We want to find the possible values of h such that the total cost of renting the boat is at most $66, which means:
7h - 4 ≤ 66
Step 1: To solve for h, we will add 4 to both sides of the inequality:
7h ≤ 70
Step 2: Finally, we will divide both sides by 7 to isolate h:
h ≤ 10
Therefore, Andy can rent the boat for at most 10 hours with his budget of $66 and the $4 discount coupon.

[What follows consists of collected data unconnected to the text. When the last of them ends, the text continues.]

Simulation summary

CsFeOsO6 [P312] was studied in r²SCAN+U, where its volume equals 17.3 Å³ per atom.
Within DFT-r2SCAN, F₇Pb₂Rb [No. 65] is found to have a volume of 18.4 Å³ per atom.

* Cu2AuSn in P4/mmm: LAK (remark: doubtful: it includes the strain energy of another functional's geometry) formation energy from the elements 0.12 eV per atom
* VSiSe in P4/nmm: HSE (remark: doubtful: it includes the strain energy of another functional's geometry) formation energy from the elements -0.53 eV per atom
Simulation summary

At the GGA-PBE level, PtSeTe (space group P3m1) shows a DOS near EF (about ±0.4 eV) of 0.313 states/eV per atom.
According to GGA-PBEsol, a neutral native Sn interstitial (Sn(i)) in kesterite-type CZTS (simulation box of 32 atoms) has a maximum host-atom displacement Δr_max of 1.894 Å.
According to GGA-PBE, the (11-20) surface of Ga2PSb (space group R3m) (8.3 Å film) has an average nearest-neighbor distance of 2.449 Å, a distance between the top and bottom atomic planes of the slab of 7.301 Å and a min. internuclear distance of 2.358 Å.
At the GGA-PBEsol level, the Ti2ZrHf2N5(110) surface (space group I4/mmm) (4.4 Å thick film) shows a work function φ of 2.80 eV.
At the AM05 level, the In5Sb4Bi(100) surface (space group Imm2) (4.7 Å thick film) (remark: doubtful: it includes the strain energy of another functional's geometry) shows a surface formation energy of 0.32 J m-2.
According to GGA-PBE, substitutional Nb on the Hf site (Nb(Hf)) in ordered Hf0.5Ti0.5Si2 (space group F222) (substituted fraction x = 1/6) has a DOS near EF (about ±0.4 eV) of 0.328 states/eV per atom.
According to r²SCAN, ordered Sn0.5Ge0.5 (space group F-43m) (remark: doubtful) has a DOS near EF (about ±0.2 eV) of 0.013 states/eV per atom.
At the PET-MAD-S 1.6 (machine-learned potential) level, WGeSi (space group Cmcm) shows a polycrystalline shear modulus in the Voigt-Reuss-Hill approximation of 152.9 GPa, an E_Hill of 361.6 GPa, a ν_VRH of 0.183, a polycrystalline longitudinal sound velocity of 5.959 km/s, a transverse elastic wave velocity in the polycrystal of 3.712 km/s and a Debye characteristic temperature from elastic data of 503.0 K.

LAK on r2SCAN geometries predicts that P63mc 4H-SiC with 2.08% Sn occupancy of the C sublattice (1.0×10²¹ cm⁻³) (periodic array of neutral dopants, site beside 4 Si (hexagonal), at the undoped r2SCAN lattice, site symmetry 3m, no spin-orbit coupling) (remark: not checked against measurements; another form is close in energy, and other methods may prefer it; the valence band edge is ill-defined) has a theoretical average position of the impurity-derived gap band with respect to the valence band top of 0.69 eV, a theoretical onset of the in-gap impurity band (VBM set to zero) of 0.54 eV, a theoretical in-gap impurity band maximum above the valence band edge of 0.84 eV, an occupancy of the in-gap impurity band of 100 %, a Sn character of the in-gap impurity band of 34 % and a contribution of the atoms neighboring Sn to the in-gap impurity band of 20 %. TASK on r2SCAN geometries gives heavily doped Ge (Fd-3m) with N substituting for 1.85% of the host atoms (8.1×10²⁰ cm⁻³) (periodic array of neutral dopants, at the undoped r2SCAN lattice, no spin-orbit coupling, conduction band edge taken at L) (remark: not checked against measurements) a theoretical average position of the impurity-derived gap band with respect to the valence band top of 0.29 eV, a theoretical onset of the in-gap impurity band (VBM set to zero) of -0.23 eV, a theoretical in-gap impurity band maximum above the valence band edge of 0.81 eV, an occupancy of the in-gap impurity band of 50 %, a N character of the in-gap impurity band of 13 % and a contribution of the atoms neighboring N to the in-gap impurity band of 30 %. HSE06 on r2SCAN geometries gives Sb-doped InGaZnO4 (R3m, 25% of In sites substituted, 3.1×10²¹ cm⁻³) (crystal with Ga and Zn in separate layers, periodic array of neutral 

| crystal | space group | functional | remark | E<sub>mix</sub> (ref. LiBr and LiCl, both Fm-3m) [meV per atom] |
|---|---|---|---|---|
| Li4BrCl3 | Pm-3m | PBE | - | 12.76 |
| Br1 Cl1 Li2 | P4/mmm | WC | doubtful: it includes the strain energy of another functional's geometry | 15.37 |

Computed values

perovskite BaZrO3 with 1 Ca for Ba in 8 formula units, stress-free
functional: HSE06 on r2SCAN+rVV10 geometries
remark: not checked against measurements
energy relative to 0.875 perovskite BaZrO3 + 0.125 perovskite CaZrO3: 92.0 meV per formula unit

a-Al₂O₃ with OH coverage of 7.2 nm⁻², surface O atom (bonded to H and 2 Al; donating an H bond to O; 2.5 Å below the adsorbate-free surface's top heavy atom) beside intact adsorbed SiCl2, 0.90 nm⁻² coverage
functional: r2SCAN ΔSCF on r2SCAN+rVV10 geometries
remark: its lab check passed, but had no case like this; one small patch, and a learned potential made the glass; the surface is metastable, as it has a lower form; at best metastable, as a reacted form is lower; a bond of the surface opens
core-level O 1s binding energy (from the vacuum level of the adsorbate-free surface, calibrated to one measured line): 538.08 eV
core-level O 1s binding-energy shift (relative to the substrate's own line): 2.05 eV
initial-state part of the O 1s shift (relative to the substrate's own line): 1.46 eV
final-state (screening) part of the O 1s shift (relative to the substrate's own line): 0.59 eV

solid Ir(C7H5O2)(CO)2 (C7H5O2 has SMILES O=c1cccccc1[O-]), molecular solid, space group: P21/c, formula units per primitive cell: 4, packing: hypothetical, from the Rh analog
functional: rev-vdW-DF2
remark: this method missed its lab check on differences between like compounds; this functional's sublimation energies depend on the pseudopotentials
static sublimation energy (no vibrations): 114.8 kJ/mol
sublimation enthalpy at 298 K (estimated as the static energy minus 2RT): 109.8 kJ/mol
energy to separate the crystal into unrelaxed molecules: 116.8 kJ/mol
energy change of a free molecule on relaxing from its shape in the crystal: -2.0 kJ/mol

wurtzite polymorph of ZnO, (0001) epitaxial film, +3% biaxial strain, polarization reversal of 48 formula units along the lowest path found without constraints
functional: r2SCAN+rVV10
volume per cation site (at the transition state): 24.08 Å³
c/a ratio (at the transition state): 1.516
calculated band gap (at the transition state): 1.25 eV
A free-standing 2D crystal of monoclinic Sn2PtS4Se2 (Cm) (1L) was studied in HSE06+D3, where its cleavage energy equals 0.24 J/m2.
Within AM05, the neutral Ti vacancy (V_Ti) (next to 2 Ge, 3 Si and 10 Ti) in orthorhombic ordered Ti5Ge1.5Si1.5 (Amm2) (32-atom supercell, elemental reference states) (remark: doubtful: it includes the strain energy of another functional's geometry) is found to have a formation energy of 3.66 eV.
A (010)-oriented surface of monoclinic Si2GeN4 (P21/m) (5.9 Å thin film) was studied in hybrid DFT (HSE06), where its electron affinity equals 4.04 eV.
Within DFT (r2SCAN), ScPdCu (Cmcm) is found to have a density of states within about 0.4 eV of the Fermi level of 0.607 states/eV per atom.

In inequality form, the solution is:
0 < h <= 10
Optional Step 3: We can try plug in 9 for h, 10 for h, and 11 for h to see how the inequality works:
9 for h:
7(9) - 4 ≤ 66
63 - 4 ≤ 66
59 ≤ 66
Thus, normally, the price to boat for 9 hours without the discount is $63, but with the $4 discount its now $59. $59 is less than $66 and allows Andy to not exceed his limit.
10 for h:
7(10) - 4 ≤ 66
70 - 4 ≤ 66
66 ≤ 66
Thus, normally, the price to boat for 10 hours without the discount is $70, but with the $4 discount its now $66. $66 is equal to $66 and is maximum amount Andy can spend to not exceed his limit.
11 for h:
7(11) - 4 ≤ 66
77 - 4 ≤ 66
73 ≤ 66
73 > 66
Thus, normally, the price to boat for 11 hours without the discount is $77, but with the $4 discount its now $73. $73 is greater than to $66 and causes Andy to exceed his limit since 11 is greater than 10.